It’s the Monday before Thanksgiving, and I’m sitting at LAX getting ready to fly out to New Orleans. We’re off to spend the holiday with my boyfriend’s family in Baton Rouge. The airport is crowded. It feels too early to be out among people, fighting for a spot in line at the Coffee Bean and Tea Leaf. My eyes are gritty, and I can tell that no amount of caffeine is going to cut it when it comes to really, truly waking up. But on some level, all this shuffle and bustle is a welcome change.
Over the last few days, I’ve been living in a perpetual fog of writing sample edits, application submission checklists, SOP proofreading marathons and what I hope and pray aren’t too many LOR reminder emails. In airports and shopping malls across America, it’s the start of the holiday season. But for MFA applicants, it’s something else too: it’s deadline season, and we’re heading for the thick of it.
For me, the first deadline falls on December 1. That means I’ve spent the weekend getting everything in early so I can relax and enjoy my almost-in-laws’ company. After this trip, I’ll send in the rest of the December applications; then start the process over again to get my January apps in before I leave to visit family for Christmas and New Years.
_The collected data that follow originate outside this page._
DFT (LDA) predicts that the (100) surface of LiFeN [Pmn21] (5.7 Å film) has a density of states within about 0.2 eV of the Fermi level of 0.567 states/eV per atom, a spin polarisation near the Fermi level of -67.11 % and a largest spin moment on one atom of 2.111 μB.
optPBE-vdW predicts that the Y₃Al (311) surface [Pm3̄m] (thickness t = 8.5 Å) has a density of states within about 0.2 eV of the Fermi level of 1.463 states/eV per atom.
DFT-PBEsol predicts that Pt2CuZn [R-3m] has an elastic constant C13 of 161.5 GPa, an elastic constant C33 of 335.6 GPa, an elastic constant C44 of 61.76 GPa, a Poisson's ratio (Hill average) of 0.349, a longitudinal speed of sound in a polycrystal of 4.445 km/s and a transverse speed of sound in a polycrystal of 2.143 km/s.
SOGGA11 predicts that the Sb_Pt defect (site 2 of 2) in ZrTa₂Pt₂Se₁₀ [P3m1] (substitution level 1/6) has a density of states within about 0.4 eV of the Fermi level of 0.352 states/eV per atom.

Computed values

When monoclinic La3Mo2WN6 (C2/m) is calculated with DFT-LDA (remark: doubtful: it includes the strain energy of another functional's geometry), the mixing energy relative to LaMoN2 and LaWN2 in the P4/mmm structure is -2.053 meV per atom.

DFT results

optB88-vdW gives Fe substituting for Mn in Cs2MnCl4 in C2/m (1 in 4) a calculated widest gap near the Fermi level of 0.991 eV and a calculated gap between filled and empty levels of 0.315 eV.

Simulation summary

r²SCAN run on HfTiC in Pmmn, orthorhombic finished: intraband plasma frequency = 3.42 eV, Fermi velocity v_F (rms) = 3.44 ×10⁵ m/s, ρ_0 × λ = 16.1 ×10⁻¹⁶ Ω m², minimum plasma frequency = 2.49 eV, plasma frequency along the direction where it is highest = 4.02 eV, resistivity–mean free path product along the best axis = 12.4 ×10⁻¹⁶ Ω m²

In some ways, the decision to align graduate application deadlines with this always-busy time of year seems downright cruel. In others, it seems like a blessing in disguise. With so much to juggle—finishing outstanding freelance projects, soliciting new clients, planning for tax season, brainstorming ideas for new business growth in the New Year and somehow finding the time to see my mom and dad and their respective families, not to mention my boyfriend’s—the application process simply cannot take over my life. Sure, at the moment, it’s my top priority. But it also has to be streamlined and made to fit in with the rest of my schedule—and I’m beginning to realize that this is a good thing. That it is healthy. That we’re at the point now where logging on to MFA Draft on Facebook or reading endless articles on how to avoid application pitfalls can only do so much good. That now is the time to consult checklists and proofread personal statements and give those all-important writing samples one last pass with a red pen and a critical eye…and then hit “Submit,” exhale, and move on to the next application in the stack.
I don’t want this to come off blasé or careless or disengaged. Let me assure you: I’m just as nervous and excited and paranoid about screwing up or uploading the wrong file or learning just after the deadline that one of my transcripts has gone missing as the next kid. But I guess what’s different for me compared to the first year I applied is that, this time around, I’m thankful for life’s distractions. For the balancing act they force me to practice—one that, I’m sure, will be just as relevant should (when!) I find myself enrolled in an MFA program in the fall.